Task
Using the passage about the Utan Kayu International Literary Biennale, answer these three questions.
1. On what dates was the festival held?
2. How many minutes did each writer get?
3. By what means of transport did the group cross the sea to Sumatra?

Passage for review
★ ★ ★

Performance writer Jan Cornall, a guest of the Utan Kayu International Literary Biennale in Indonesia in 2005, tells us about a side of Indonesia we won't see on TV. Jan was one of three Australians invited to take part in this year’s Utan Kayu International Literary Biennale, held from Aug 25-Sept 3 in Indonesia. Jan talks about the unique features of this festival.
Eight international writers, 30 Indonesian writers, a published anthology of all writers work, three venues in three Indonesian cities, seven nights of reading/perfomance, ten mins per writer, visual translations, no panels (well only one), no formal discussions, instead informal mingling every night with food, Bintang, music and dancing. A veritable literary roadshow!
The non–Indonesian writers came from Australia, Turkey, Suriname, Curacao, The Nederlands, South Africa, and the USA. Along with our hosts, some of our fellow Indonesian writers, two festival administrators from the Winternachten Festival (Nederlands), and one from Darwin Writers Centre, we bonded as we travelled together in our charming Bluebird bus. Through rice paddies, tea plantations, mountain passes, via hot springs and the slopes of a volcano, across an aqua sea by ferry to Sumatra and back again, eating in roadside warungs, padang restaurants, and being fed delicious jajanan (snacks) in little boxes, we swapped seats, stories, information and got to know the sound of each others laughter.

★ ★ ★

Data provided
change. On Si its +1/0 levels were on average 0.31 eV too low (28%), and its 0/−1 levels 0.13 eV too high (12%). On SiC those of a C adatom over a second-layer C, which may not be the measured centre, were 2.01 eV too high (62%). Against 46 measured levels of main-group defects in bulk crystals, placed in the middle of such stacks' channels, HSE06 gave a value for 43, and was 0.13 eV off on average (7% of the gap). That missed our marks, but beat predicting no change between like cases. Against 24 measured levels of transition metals placed likewise, HSE06 was 0.18 eV off on average (13% of the gap). That passed our check. Against 9 measured levels in insulators, which are less surely assigned, HSE06 gave a value for 7, and was 0.54 eV off on average (8% of the insulator's calculated gap), mostly too low. That missed our marks, but beat predicting no change between like cases. Against 36 measured valence offsets at insulators, HSE06 was 0.73 eV off on average (36% of their size), mostly too low. That missed our marks, but beat predicting no change between like cases. HSE06's isotropic hyperfine couplings were a median of 22% from 9 measured ones. That missed our marks, but beat predicting no change between like cases."], "members": [{"member": "0%: a dangling bond on Si, backed by three Si (a centre of the Pb family), 1.0 Å into the Si from interface 1, Si(110) under SiO₂ (at H121), from the valence edge of Si", "HSE06": 2.1, "HISS": 2.5, "r²SCAN": 1.78}, {"member": "25%: a dangling bond on Si, backed by three Si (a centre of the Pb family), 1.0 Å into the Si₀.₇₅Ge₀.₂₅ from interface 1, strained Si₀.₇₅Ge₀.₂₅(110) under SiO₂ (at H121), from the valence edge of Si₀.₇₅Ge₀.₂₅", "HSE06": 1.81, "HISS": 2.19, "r²SCAN": 1.51}], "agreement": {"margin": 0.05, "all methods": {"on_each_member's_sign": {"agree": 2, "disagree": 0}, "on_each_pair's_order": {"agree": 1, "disagree": 0}}, "HISS against HSE06": {"on_each_member's_sign": {"agree": 2, "disagree": 0}, "on_each_pair's_order": {"agree": 1, "disagree": 0}, "mean_difference": 0.39, "mean_absolute_difference_as_percent_of_the_mean_size": 19.9, "mean_absolute_difference_in_changes_between_members_as_percent_of_their_mean_size": 6.9}, "r²SCAN against HSE06": {"on_each_member's_sign":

★ ★ ★

Output of the exercise
1. It was held from Aug 25 to Sept 3.
2. Each writer got ten minutes.
3. The group crossed by ferry.